The weather in Costa Rica gets a bad rap in rainy season. Personally, it’s my favorite time of year.
But read any traditional tourism report and it will tell you the best time to visit Costa Rica is from December to April when most of the country experiences dry season – except for the Caribbean which has a different climate. Sure, it is hot and sunny and that’s why this time is called “Costa Rican summer”, but it is also dusty, windy, and the landscape burns into brown.
Rainy season isn’t called “green season” for nothing. Rain transforms the landscape into vibrant lushness positively bursting with life. From the end of May to mid-December, Costa Rica once again looks like the tourism posters with emerald green countryside and flowing rivers and waterfalls.
Let’s get a few things straight. Rarely does it rain all day, every day. Mornings are usually warm and sunny or partly cloudy, and it tends to rain in the afternoon or at night. Or it could reverse and be misty and rainy in the morning, followed by a glorious afternoon and sunset. Like anywhere, different regions have different weather patterns.
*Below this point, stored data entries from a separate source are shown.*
H 13.453 23.851 6
H 1.922 26.117 6
H 5.766 26.117 6
H 9.609 26.117 6
H 13.453 26.117 6
H 1.922 27.695 6
H 5.766 27.695 6
H 9.609 27.695 6
H 13.453 27.695 6
H 1.922 29.961 6
H 5.766 29.961 6
H 9.609 29.961 6
H 13.453 29.961 6
Si 1.922 1.922 6.968
Si 5.766 1.922 6.968
Si 9.609 1.922 6.968
Si 13.453 1.922 6.968
Si 1.922 5.766 6.968
Si 5.766 5.766 6.968
Si 9.609 5.766 6.968
Si 13.453 5.766 6.968
Si 1.922 9.609 6.968
Si 5.766 9.609 6.968
Si 9.609 9.609 6.968
Si 13.453 9.609 6.968
Si 1.922 13.453 6.968
Si 5.766 13.453 6.968
Si 9.609 13.453 6.968
Si 13.453 13.453 6.968
Si 1.922 17.297 6.968
Si 5.766 17.297 6.968
Si 9.609 17.297 6.968
Si 13.453 17.297 6.968
Si 1.922 21.14 6.968
Si 5.766 21.14 6.968
Si 9.609 21.14 6.968
Si 13.453 21.14 6.968
Si 1.922 24.984 6.968
Si 5.766 24.984 6.968
Si 9.609 24.984 6.968
Si 13.453 24.984 6.968
Si 1.922 28.828 6.968
Si 5.766 28.828 6.968
Si 9.609 28.828 6.968
Si 13.453 28.828 6.968
Si 0 1.922 8.327
Si 3.844 1.922 8.327
Si 7.687 1.922 8.327
Si 11.531 1.922 8.327
Si 0 5.766 8.327
Si 3.844 5.766 8.327
Si 7.687 5.766 8.327
Si 11.531 5.766 8.327
Si 0 9.609 8.327
Si 3.844 9.609 8.327
Si 7.687 9.609 8.327
Si 11.531 9.609 8.327
Si 0 13.453 8.327
Si 3.844 13.453 8.327
Si 7.687 13.453 8.327
Si 11.531 13.453 8.327
Si 0 17.297 8.327
Si 3.844 17.297 8.327
Si 7.687 17.297 8.327
Si 11.531 17.297 8.327
Si 0 21.14 8.327
Si 3.844 21.14 8.327
Si 7.687 21.14 8.327
Si 11.531 21.14 8.327
Si 0 24.984 8.327
Si 3.844 24.984 8.327
Si 7.687 24.984 8.327
Si 11.531 24.984 8.327
Si 0 28.828 8.327
Si 3.844 28.828 8.327
Si 7.687 28.828 8.327
Si 11.531 28.828 8.327
Si 0 0.002 9.624
Si 3.844 0.002 9.624
Si 7.688 0.001 9.624
Si 11.531 0.001 9.624
Si 0.001 7.686 9.624
Si 3.845 7.686 9.625
Si 7.688 7.686 9.626
Si 11.532 7.686 9.624
Si 0.001 3.843 9.745
Si 3.842 3.842 9.743
Si 7.689 3.843 9.744
Si 11.533 3.842 9.743
Si 3.863 11.513 9.718
Si 7.671 11.513 9.718
Si 11.545 11.513 9.717
Si 15.358 11.514 9.716
Si 3.861 15.373 9.683
Si 7.662 15.37 9.687
Si 11.554 15.372 9.685
Si 15.354 15.373 9.683
Si 3.878 19.218 9.683
Si 7.654 19.217 9.684
Si 11.565 19.218 9.683
Si 15.34 19.218 9.683
Si 3.864 23.066 9.686
Si 7.667 23.065 9.686
Si 11.552 23.065 9.686
Si 15.355 23.065 9.686
Si 3.861 26.923 9.714
Si 7.67 26.923 9.714
Si 11.548 26.924 9.714
Si 15.358 26.923 9.714
Si 1.922 0.02 10.932
Si 5.766 0.005 10.932
Si 9.609 0.019 10.932
Si 13.453 0.006 10.932
Si 1.923 7.667 10.932
Si 5.766 7.68 10.935
Si 9.611 7.664 10.932
Si 13.454 7.68 10.932
Si 1.919 15.333 10.989
Si 9.61 15.327 10.986
Si 1.922 19.219 10.954
Si 9.61 19.215 10.956
Si 1.922 23.11 10.994
Si 9.61 23.109 10.993
Si 5.763 3.838 11.146
Si 9.613 3.838 11.149
Si 1.922 11.445 11.054
Si 9.607 11.438 11.059
Si 5.769 11.511 11.149
Si 13.451 11.515 11.141
Si 5.759 15.384 11.101
Si 13.454 15.386 11.099
Si 5.765 19.216 11.127
Si 13.452 19.217 11.126
Si 5.765 23.051 11.099
Si 13.453 23.051 11.099
Si 5.765 26.919 11.14
Si 13.453 26.919 11.14
Si 1.922 26.994 11.052
Si 9.609 26.993 11.051
Si 1.922 3.843 11.153
Si 13.454 3.843 11.151
Si 1.917 13.391 12.327
Si 9.613 13.379 12.339
Si 1.921 17.288 12.269
Si 9.611 17.279 12.27
Si 1.922 21.151 12.268
Si 9.609 21.151 12.267
Si 1.922 25.055 12.334
Si 9.61 25.054 12.332
Si 1.922 1.831 12.416
Si 5.765 1.823 12.41
Si 9.61 1.829 12.415
Si 13.453 1.825 12.411
Si 9.616 5.848 12.409
Si 1.922 5.855 12.415
Si 5.762 5.853 12.405
Si 13.454 5.861 12.411
Si 1.923 9.487 12.401
Si 5.768 9.495 12.421
Si 9.612 9.481 12.406
Si 13.454 9.5 12.408
Si 1.922 28.949 12.399
Si 5.766 28.934 12.408
Si 9.609 28.948 12.399
Si 13.453 28.934 12.407
Si 5.752 13.476 12.504
Si 13.454 13.476 12.5
Si 5.765 17.291 12.526
Si 13.452 17.293 12.524
Si 5.765 21.143 12.522
Si 13.453 21.143 12.521
Si 5.766 24.956 12.495
Si 13.453 24.956 12.495
Si -0.001 1.21 13.629
Si 3.845 1.209 13.628
Si 7.687 1.21 13.627
Si 11.532 1.209 13.628
Si 7.689 6.449 13.616
Si 0 6.476 13.628
Si 3.845 6.471 13.628
Si 11.533 6.474 13.629
Si 0.002 8.887 13.624
Si 3.841 8.882 13.63
Si 7.694 8.852 13.62
Si 11.534 8.887 13.628
Si 0.001 29.548 13.624
Si 3.843 29.547 13.624
Si 7.688 29.548 13.623
Si 11.531 29.547 13.624
Si 11.46 13.533 13.743
Si 7.758 13.57 13.723
Si 0.072 13.482 13.77
Si 3.756 13.482 13.773
Si 0.11 17.299 13.762
Si 3.731 17.297 13.764
Si 7.8 17.311 13.762
Si 11.42 17.301 13.765
Si 0.111 21.14 13.761
Si 3.733 21.14 13.761
Si 7.798 21.15 13.76
Si 11.42 21.145 13.76
Si 0.071 24.958 13.768
Si 3.773 24.957 13.768
Si 7.759 24.963 13.767
Si 11.46 24.961 13.767
H 0.097 12.262 14.638
H 3.698 12.26 14.633
H 0.088 26.175 14.639
H 3.757 26.175 14.64
H 7.775 26.185 14.633
H 11.443 26.18 14.635
H 3.848 1.738 15.025
H 7.684 1.738 15.024
H 11.534 1.738 15.025
H 15.372 1.738 15.025
H 3.847 5.939 15.023
H 7.686 5.924 15.014
H 11.535 5.943 15.024
H 15.373 5.947 15.025
H 7.712 9.326 15.035
H 0.008 9.416 15.02
H 3.827 9.407 15.027
H 11.53 9.417 15.024
Si 0.712 15.39 14.999
Si 3.123 15.39 15.003
Si 8.41 15.409 15.01
Si 10.813 15.393 15.013
Si 0.717 19.22 14.979
Si 3.125 19.219 14.98
Si 8.407 19.233 14.979
Si 10.813 19.227 14.979
Si 0.716 23.05 14.996
Si 3.128 23.05 14.996
Si 8.404 23.059 14.996
Si 10.815 23.055 14.996
H 0.008 29.018 15.019
H 3.836 29.018 15.019
H 7.695 29.019 15.019
H 11.524 29.017 15.019
H 5.968 11.181 15.178
H 9.462 11.346 15.236
Si 6.492 11.805 16.418
H 0.172 15.408 16.39
H 3.661 15.406 16.395
H 7.853 15.418 16.393
H 11.358 15.418 16.401
H 0.18 19.22 16.372
H 3.661 19.22 16.373
H 7.868 19.227 16.371
H 11.35 19.226 16.372
H 0.18 23.032 16.389
H 3.664 23.032 16.389
H 7.867 23.036 16.388
H 11.352 23.034 16.388
Si 8.834 11.666 16.544
H 6.024 13.216 16.466
H 9.395 12.96 17.02
H 9.229 10.609 17.514
H 5.89 11.088 17.578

Many days it doesn’t rain at all. For instance, at the very end of June there is usually a “little summer” called El veranillo de San Juan that lasts from a few days up to two weeks.
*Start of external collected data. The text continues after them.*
Relaxed point defects in Sn3O2F2 (C2/c)

Each is one defect in a periodic cell, named by the atoms that it adds and removes. Nearby atoms may have rearranged, and its site needn't be the most stable one. Unless it was free, the lattice is the bulk crystal's, which may come from another functional.

One interstitial H atom (F16HO16Sn24, charge +1), loosely relaxed in r2SCAN+rVV10:
57
Lattice="-0.9218 0 10.6604 -8.643 -2.4866 -5.9796 -0.4609 -9.9464 5.3302" pbc="T T T"
O -7.51 -2.568 -3.25
Sn -8.972 -8.614 -1.984
Sn -8.986 -3.686 -1.995
F -5.27 -3.179 -1.939
Sn -6.324 -6.341 -1.616
O -7.777 -7.465 -0.566
O -7.828 -2.469 -0.595
F -5.417 -6.967 0.432
F -5.509 -1.902 0.511
Sn -9.203 -11.25 0.781
Sn -6.54 -8.65 1.042
Sn -6.548 -3.657 0.978
Sn -2.695 -1.177 0.963
F -3.892 -4.456 1.572
O -7.985 -7.451 2.092
O -8.023 -2.421 2.06
O -1.557 -5.029 2.587
F -5.671 -2.934 3.041
F -5.64 -7.984 3.103
Sn -9.393 -3.62 3.321
Sn -9.394 -8.628 3.358
Sn -2.964 -8.79 3.59
Sn -6.754 -6.258 3.648
Sn -2.976 -3.803 3.635
Sn -6.836 -11.275 3.656
F -4.053 -10.438 4.27
F -4.141 -5.439 4.265
O -8.22 -7.402 4.743
O -1.595 -9.934 5.276
O -1.775 -4.968 5.255
H -7.26 -2.021 5.402
F -5.862 -6.901 5.768
F -5.93 -2.15 6.202
Sn -7.016 -8.579 6.279
Sn -3.218 -6.171 6.306
Sn -3.288 -1.254 6.298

And the rain helps cool things down to much more moderate temperatures – 70s in the Central Valley and low to mid-80s on the Pacific Coast.
See why visiting and living in Costa Rica during rainy season is pure bliss.
10 Reasons you will absolutely love Costa Rica’s rainy season
1. Fewer crowds. Nearly 3 million tourists visited Costa Rica in 2016, and most of those came between Christmas and the end of April, escaping winter months in the north. During rainy season, you can have the beaches and rainforest almost all to yourself, especially after everyone goes back to school and work in September.
2. Great deals. Less people visiting in rainy season means you can often save big with great deals on places to stay, tours and even flights. One caveat is that Costa Rican schools let out for a two-week vacation at the beginning of July, and most Ticos from the Central Valley head for the beaches, creating a mini-high season.
3. The weather is great. There is still plenty of sunshine, and the rain cools down temperatures pleasantly.
4. It’s lovely being green. There are more shades of green in Costa Rica rainy season than you can possibly imagine. Plants grow in measurable inches and feet, trees are full and leafy, flowers bloom, grass grows anywhere it can, and clouds intensify stunning sunset colors.
5. Birds, bees and butterflies. They’re everywhere enjoying the bountiful blossoms, fruits and seeds that the rain brings. Get your camera ready!
6. Time to relax. Enjoy the outdoors in the mornings and a cup of rich Costa Rican coffee, a good book and a hammock with a tarp (or a nap!) when it rains. You came to Costa Rica to relax, right?
7. Sea turtle time. July to November are great months to see nesting sea turtles in the Tortuguero National Park on the Caribbean Coast, the Ostional National Wildlife Refuge on the Pacific’s Nicoya Peninsula, and on less traveled beaches along the Central and Southern Pacific Coast.
8. Whale watching. The end of July through the end of September is prime whale-watching season in Costa Rica during humpback whale migration. Best places to go are in the Southern Pacific region at the Ballena Marine National Park by Uvita, and in the gulf of Golfo Dulce by the Osa Peninsula.
9. Adventure tours are more exciting. Lots of water in the rivers creates adrenaline-filled whitewater rafting trips. And canopy zip line tours are more mysterious and gripping as you fly through the trees in the mist after a rain shower.
10. Secret Caribbean Summer. Most people don’t know that during peak rainy season in Costa Rica’s Central Valley and Pacific Coast, it is sunny summertime on the Caribbean Coast. The Caribbean has a completely different climate from the rest of Costa Rica. Most of the year, it maintains its forever-green landscape from regular tropical rain showers. But in September and October, the sun shines brightly over its beautiful gold and black sand beaches and turquoise Caribbean Sea.